Those trying to reinstitute Proposition 8 — the voter-backed referendum to ban gay marriage in California — lost once again in court on Wednesday, meaning no stop to such legal unions that resumed a few weeks ago.
In two brief rulings, California Supreme Court Chief Justice Tani Gorre Cantil-Sakauye dismissed attempts by opponents of same-sex marriage.
One was brought by ProtectMarriage.com, the group that’s led legal efforts defending what’s known as Prop 8, and the other came from a San Diego County clerk who’d argued the state had put him in an “untenable position” by compelling him to sign off on marriage licenses for gay and lesbian couples.
The rulings were the latest in a spate of decisions — at the state and federal level, including the U.S. Supreme Court — that have gone against those trying to restrict marriage in the Golden State to between one man and one woman.

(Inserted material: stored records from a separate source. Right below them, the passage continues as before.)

Calculated properties

r²SCAN predicts that monoclinic ZrO2, space group P21/c, doped with erbium (18.8% of cation sites) and containing 4.69% compensating oxygen vacancies (zero external stress, random alloy modelled by one Zr26Er6O61 SQS) (remark: not checked against measurements) has a minimum pseudocubic lattice parameter of 5.217 Å, a pseudocubic lattice parameter bpc, with apc ≤ bpc ≤ cpc of 5.241 Å and a longest pseudocubic lattice constant of 5.361 Å.
PBEsol predicts that Lu-doped tetragonal (P42/nmc) ZrO2 with Lu on 6.25% of cation sites and compensating vacancies on 1.56% of O sites (polar-phase (111) in-plane lattice, ε∥ = +2%, this phase in its lowest-energy epitaxial orientation, single quasirandom Zr30Lu2O63 supercell) (remark: not checked against measurements; the tetragonal cell is distorted, and is tetragonal only on average) has a minimum pseudocubic lattice parameter of 5.114 Å, a pseudocubic lattice parameter bpc, with apc ≤ bpc ≤ cpc of 5.122 Å and a longest pseudocubic lattice constant of 5.217 Å.
r²SCAN gives Hf0.5Zr0.5O2 in space group Pca2₁ (No. 29) (polar-phase (001) in-plane lattice, ε∥ = -3%, this phase in its lowest-energy epitaxial orientation, single quasirandom Hf16Zr16O64 supercell) (remark: not checked against measurements) a minimum pseudocubic lattice parameter of 4.899 Å, a pseudocubic lattice parameter bpc, with apc ≤ bpc ≤ cpc of 5.109 Å and a longest pseudocubic lattice constant of 5.320 Å.
r²SCAN predicts that Ta,N-codoped monoclinic HfO2 (P21/c) with Ta on 12.5% of cation sites and N on 6.25% of anion sites (zero external stress, random alloy modelled by one Hf28Ta4O60N4 SQS) (remark: not checked against measurements) has a minimum pseudocubic lattice parameter of 5.098 Å, a pseudocubic lattice parameter bpc, with apc ≤ bpc ≤ cpc of 5.157 Å and a longest pseudocubic lattice constant of 5.292 Å.
r²SCAN predicts that Sc-doped tetragonal (P42/nmc) Hf0.5Zr0.5O2 with Sc on 6.25% of cation sites and compensating vacancies on 1.56% of O sites (polar-phase (001) in-plane lattice, ε∥ = -3%, this phase in its lowest-energy epitaxial orientation, single quasirandom Hf15Zr15Sc2O63 supercell) (remark: not checked against measurements) has a minimum pseudocubic lattice parameter of 4.899 Å, a pseudocubic lattice parameter bpc, with apc ≤ bpc ≤ cpc of 5.099 Å and a longest pseudocubic lattice constant of 5.233 Å.
PBEsol predicts that tetragonal (P42/nmc) ZrO2 with Ca on 3.12% of the cation sites, compensating vacancies on 1.56% of the O sites and uncompensated vacancies on 3.12% of the O sites (stress-free, one quasi-random Zr31CaO61 cell) (remark: not checked against measurements) has a minimum pseudocubic lattice parameter of 5.073 Å, a pseudocubic lattice parameter bpc, with apc ≤ bpc ≤ cpc of 5.074 Å and a longest pseudocubic lattice constant of 5.159 Å.
r²SCAN gives Gd-doped tetragonal (P42/nmc) ZrO2 with Gd on 6.25% of cation sites and compensating vacancies on 1.56% of O sites (polar-phase (001) in-plane lattice, ε∥ = -1%, this phase in its lowest-energy epitaxial orientation, single quasirandom Zr30Gd2O63 supercell) (remark: not checked against measurements) a minimum pseudocubic lattice parameter of 5.048 Å, a pseudocubic lattice parameter bpc, with apc ≤ bpc ≤ cpc of 5.135 Å and a longest pseudocubic lattice constant of 5.239 Å.
LDA gives tetragonal (P42/nmc) ZrO2 with Si on 6.25% of the cation sites (clamped to the polar phase's (001) plane at -3% biaxial strain, in its own lowest orientation, one quasi-random Zr30Si2O64 cell) (remark: not checked against measurements; the tetragonal cell is distorted, and is tetragonal only on average) a minimum pseudocubic lattice parameter of 4.854 Å, a pseudocubic lattice parameter bpc, with apc ≤ bpc ≤ cpc of 5.080 Å and a longest pseudocubic lattice constant of 5.197 Å.
r2SCAN+rVV10 gives HfO2 in the antipolar Pbca structure with a cation-site Si doping level of 12.5% (zero external stress, random alloy modelled by one Hf28Si4O64 SQS) (remark: not checked against measurements) a minimum pseudocubic lattice parameter of 4.974 Å, a pseudocubic lattice parameter bpc, with apc ≤ bpc ≤ cpc of 5.050 Å and a longest pseudocubic lattice constant of 5.135 Å.
r²SCAN gives the antipolar Pbca phase of HfO2 with Co substituted on 6.25% of the cation sites and 3.12% of the O sites vacant for charge compensation (zero external stress, random alloy modelled by one Hf30Co2O62 SQS) (remark: not checked against measurements) a minimum pseudocubic lattice parameter of 4.996 Å, a pseudocubic lattice parameter bpc, with apc ≤ bpc ≤ cpc of 5.081 Å and a longest pseudocubic lattice constant of 5.218 Å.
r²SCAN gives monoclinic (P21/c) ZrO2 with Sc on 6.25% of the cation sites and compensating vacancies on 1.56% of the O sites (clamped to the polar phase's (001) plane at +1% biaxial strain, in its own lowest orientation, one quasi-random Zr30Sc2O63 cell) (remark: not checked against measurements) a minimum pseudocubic lattice parameter of 5.121 Å, a pseudocubic lattice parameter bpc, with apc ≤ bpc ≤ cpc of 5.274 Å and a longest pseudocubic lattice constant of 5.329 Å.
PBEsol predicts that Ga-doped tetragonal (P42/nmc) ZrO2 with Ga on 6.25% of cation sites and compensating vacancies on 1.56% of O sites (polar-phase (111) in-plane lattice, ε∥ = +3%, this phase in its lowest-energy epitaxial orientation, single quasirandom Zr30Ga2O63 supercell) (remark: not checked against measurements; the tetragonal cell is distorted, and is tetragonal only on average) has a minimum pseudocubic lattice parameter of 5.109 Å, a pseudocubic lattice parameter bpc, with apc ≤ bpc ≤ cpc of 5.118 Å and a longest pseudocubic lattice constant of 5.243 Å.
LDA gives polar orthorhombic (Pca21) ZrO2 with Sr on 3.12% of the cation sites and compensating vacancies on 1.56% of the O sites (polar-phase (111) in-plane lattice, ε∥ = -2%, this phase in its lowest-energy epitaxial orientation, single quasirandom Zr31SrO63 supercell) (remark: not checked against measurements) a minimum pseudocubic lattice parameter of 4.987 Å, a pseudocubic lattice parameter bpc, with apc ≤ bpc ≤ cpc of 5.020 Å and a longest pseudocubic lattice constant of 5.180 Å.
r²SCAN gives monoclinic (P21/c) Hf0.5Zr0.5O2 with La on 6.25% of the cation sites and compensating vacancies on 1.56% of the O sites (clamped to the polar phase's (001) plane at +1% biaxial strain, in its own lowest orientation, one quasi-random Hf15Zr15La2O63 cell) (remark: not checked against measurements) a minimum pseudocubic lattice parameter of 5.128 Å, a pseudocubic lattice parameter bpc, with apc ≤ bpc ≤ cpc of 5.274 Å and a longest pseudocubic lattice constant of 5.351 Å.
HSE06 predicts that gadolinium and scandium co-doped monoclinic Hf0.5Zr0.5O2 (P21/c) on 3.12% and 3.12% of cation sites respectively, with 1.56% of O sites vacant for charge compensation (zero external stress, random alloy modelled by one Hf15Zr15GdScO63 SQS) (remark: not checked against measurements) has a minimum pseudocubic lattice parameter of 5.155 Å, a pseudocubic lattice parameter bpc, with apc ≤ bpc ≤ cpc of 5.199 Å and a longest pseudocubic lattice constant of 5.313 Å.
LDA gives ZrO2 in the antipolar Pbca structure with a cation-site Ge doping level of 6.25% (polar-phase (001) in-plane lattice, ε∥ = -1%, this phase in its lowest-energy epitaxial orientation, single quasirandom Zr30Ge2O64 supercell) (remark: not checked against measurements) a minimum pseudocubic lattice parameter of 4.948 Å, a pseudocubic lattice parameter bpc, with apc ≤ bpc ≤ cpc of 5.030 Å and a longest pseudocubic lattice constant of 5.176 Å.
LDA gives antipolar orthorhombic (Pbca) ZrO2 with Ba on 3.12% of the cation sites and compensating vacancies on 1.56% of the O sites (stress-free, one quasi-random Zr31BaO63 cell) (remark: not checked against measurements) a minimum pseudocubic lattice parameter of 4.988 Å, a pseudocubic lattice parameter bpc, with apc ≤ bpc ≤ cpc of 5.061 Å and a longest pseudocubic lattice constant of 5.230 Å.
LDA predicts that the nonpolar orthorhombic Pbcn polymorph of HfO2 at cation fractions of 3.12% In and 3.12% Nb (zero external stress, random alloy modelled by one Hf30InNbO64 SQS) (remark: not checked against measurements) has a minimum pseudocubic lattice parameter of 4.878 Å, a pseudocubic lattice parameter bpc, with apc ≤ bpc ≤ cpc of 5.147 Å and a longest pseudocubic lattice constant of 5.649 Å.
r²SCAN gives antipolar orthorhombic (Pbca) Hf0.5Zr0.5O2 with Ge on 6.25% of the cation sites (clamped to the polar phase's (001) plane at -1% biaxial strain, in its own lowest orientation, one quasi-random Hf15Zr15Ge2O64 cell) (remark: not checked against measurements) a minimum pseudocubic lattice parameter of 4.978 Å, a pseudocubic lattice parameter bpc, with apc ≤ bpc ≤ cpc of 5.070 Å and a longest pseudocubic lattice constant of 5.249 Å.
r2SCAN+rVV10 gives In+Nb co-substituted ZrO2 with the tetragonal P42/nmc structure (cation-site fractions: 3.12% In, 3.12% Nb) (zero external stress, random alloy modelled by one Zr30InNbO64 SQS) (remark: not checked against measurements) a minimum pseudocubic lattice parameter of 5.081 Å, a pseudocubic lattice parameter bpc, with apc ≤ bpc ≤ cpc of 5.082 Å and a longest pseudocubic lattice constant of 5.211 Å.
r²SCAN predicts that monoclinic HfO2, space group P21/c, doped with magnesium (3.12% of cation sites) and containing 1.56% compensating oxygen vacancies (zero external stress, random alloy modelled by one Hf31MgO63 SQS) (remark: not checked against measurements) has a minimum pseudocubic lattice parameter of 5.118 Å, a pseudocubic lattice parameter bpc, with apc ≤ bpc ≤ cpc of 5.173 Å and a longest pseudocubic lattice constant of 5.292 Å.
PBEsol gives Al-doped orthorhombic Pbcn HfO2 with 6.25% of cation sites doped and charge-compensating O vacancies on 1.56% of O sites (polar-phase (001) in-plane lattice, ε∥ = -1%, this phase in its lowest-energy epitaxial orientation, single quasirandom Hf30Al2O63 supercell) (remark: not checked against measurements) a minimum pseudocubic lattice parameter of 4.948 Å, a pseudocubic lattice parameter bpc, with apc ≤ bpc ≤ cpc of 5.167 Å and a longest pseudocubic lattice constant of 5.608 Å.
r2SCAN+rVV10 gives P42/nmc-phase ZrO2 with 12.5% Si on the cation sublattice, dopants filling neighbouring cation planes one by one, the planes normal to the b axis of the polar phase (Zr28Si4O64 supercell, zero stress) (remark: not checked against measurements) a minimum pseudocubic lattice parameter of 4.994 Å, a pseudocubic lattice parameter bpc, with apc ≤ bpc ≤ cpc of 5.084 Å and a longest pseudocubic lattice constant of 5.131 Å.
r²SCAN predicts that antipolar orthorhombic (Pbca) Hf0.5Zr0.5O2 with Al on 6.25% of the cation sites, compensating vacancies on 1.56% of the O sites and uncompensated vacancies on 1.56% of the O sites (stress-free, one quasi-random Hf15Zr15Al2O62 cell) (remark: not checked against measurements) has a minimum pseudocubic lattice parameter of 5.010 Å, a pseudocubic lattice parameter bpc, with apc ≤ bpc ≤ cpc of 5.063 Å and a longest pseudocubic lattice constant of 5.217 Å.
LDA gives antipolar orthorhombic (Pbca) Hf0.5Zr0.5O2 with Ga on 3.12% of the cation sites, Sc on 3.12% of the cation sites and compensating vacancies on 1.56% of the O sites (stress-free, one quasi-random Hf15Zr15GaScO63 cell) (remark: not checked against measurements) a minimum pseudocubic lattice parameter of 4.964 Å, a pseudocubic lattice parameter bpc, with apc ≤ bpc ≤ cpc of 5.018 Å and a longest pseudocubic lattice constant of 5.180 Å.
r2SCAN+rVV10 gives HfO2 in the antipolar Pbca structure with a cation-site Ce doping level of 6.25% (polar-phase (111) in-plane lattice, ε∥ = -1%, this phase in its lowest-energy epitaxial orientation, single quasirandom Hf30Ce2O64 supercell) (remark: not checked against measurements) a minimum pseudocubic lattice parameter of 5.013 Å, a pseudocubic lattice parameter bpc, with apc ≤ bpc ≤ cpc of 5.054 Å and a longest pseudocubic lattice constant of 5.220 Å.
LDA gives Hf0.5Zr0.5O2:Si (6.25 cat%) in the monoclinic P21/c phase (polar-phase (001) in-plane lattice, ε∥ = +1%, this phase in its lowest-energy epitaxial orientation, single quasirandom Hf15Zr15Si2O64 supercell) (remark: not checked against measurements) a minimum pseudocubic lattice parameter of 5.029 Å, a pseudocubic lattice parameter bpc, with apc ≤ bpc ≤ cpc of 5.098 Å and a longest pseudocubic lattice constant of 5.279 Å.
r2SCAN+rVV10 predicts that Sc-doped tetragonal (P42/nmc) HfO2 with Sc on 12.5% of cation sites and compensating vacancies on 3.12% of O sites (polar-phase (111) in-plane lattice, ε∥ = -2%, this phase in its lowest-energy epitaxial orientation, single quasirandom Hf28Sc4O62 supercell) (remark: not checked against measurements; the tetragonal cell is distorted, and is tetragonal only on average) has a minimum pseudocubic lattice parameter of 5.045 Å, a pseudocubic lattice parameter bpc, with apc ≤ bpc ≤ cpc of 5.049 Å and a longest pseudocubic lattice constant of 5.123 Å.
PBEsol predicts that the polar Pca2₁ phase of Hf0.5Zr0.5O2 with 6.25 cat.% Ti (polar-phase (111) in-plane lattice, ε∥ = -2%, this phase in its lowest-energy epitaxial orientation, single quasirandom Hf15Zr15Ti2O64 supercell) (remark: not checked against measurements) has a minimum pseudocubic lattice parameter of 4.987 Å, a pseudocubic lattice parameter bpc, with apc ≤ bpc ≤ cpc of 5.001 Å and a longest pseudocubic lattice constant of 5.185 Å.
LDA predicts that tetragonal (P42/nmc) HfO2 with Nb on 12.5% of the cation sites and N on 6.25% of the anion sites (stress-free, one quasi-random Hf28Nb4O60N4 cell) (remark: not checked against measurements) has a minimum pseudocubic lattice parameter of 5.005 Å, a pseudocubic lattice parameter bpc, with apc ≤ bpc ≤ cpc of 5.005 Å and a longest pseudocubic lattice constant of 5.124 Å.
PBEsol predicts that antipolar orthorhombic (Pbca) HfO2 with Ti on 6.25% of the cation sites (clamped to the polar phase's (111) plane at -1% biaxial strain, in its own lowest orientation, one quasi-random Hf30Ti2O64 cell) (remark: not checked against measurements) has a minimum pseudocubic lattice parameter of 4.960 Å, a pseudocubic lattice parameter bpc, with apc ≤ bpc ≤ cpc of 5.015 Å and a longest pseudocubic lattice constant of 5.190 Å.
LDA predicts that monoclinic (P21/c) ZrO2 with Ti on 12.5% of the cation sites (clamped to the polar phase's (111) plane at 0% biaxial strain, in its own lowest orientation, one quasi-random Zr28Ti4O64 cell) (remark: not checked against measurements; the monoclinic phase is strongly distorted) has a minimum pseudocubic lattice parameter of 5.008 Å, a pseudocubic lattice parameter bpc, with apc ≤ bpc ≤ cpc of 5.107 Å and a longest pseudocubic lattice constant of 5.323 Å.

Attorney General Kamala Harris was among those gay marriage supporters who cheered Wednesday’s ruling, much as they have the others in recent months. She tweeted: “The CA Supreme court has denied the #Prop8 proponents’ request to halt same-sex marriages!”
“#Prop8 dead for good,” tweeted Equality California, the state’s biggest gay, lesbian, bisexual and transgender advocacy group. “CA Supr. Ct. refuses last remaining legal challenge. Freedom to marry here to stay.”
Those on the other side of the debate, meanwhile, lamented Wednesday’s ruling and more generally criticized state leaders who, in their view, had “silenced more than 7 million Californians who clearly expressed their views.”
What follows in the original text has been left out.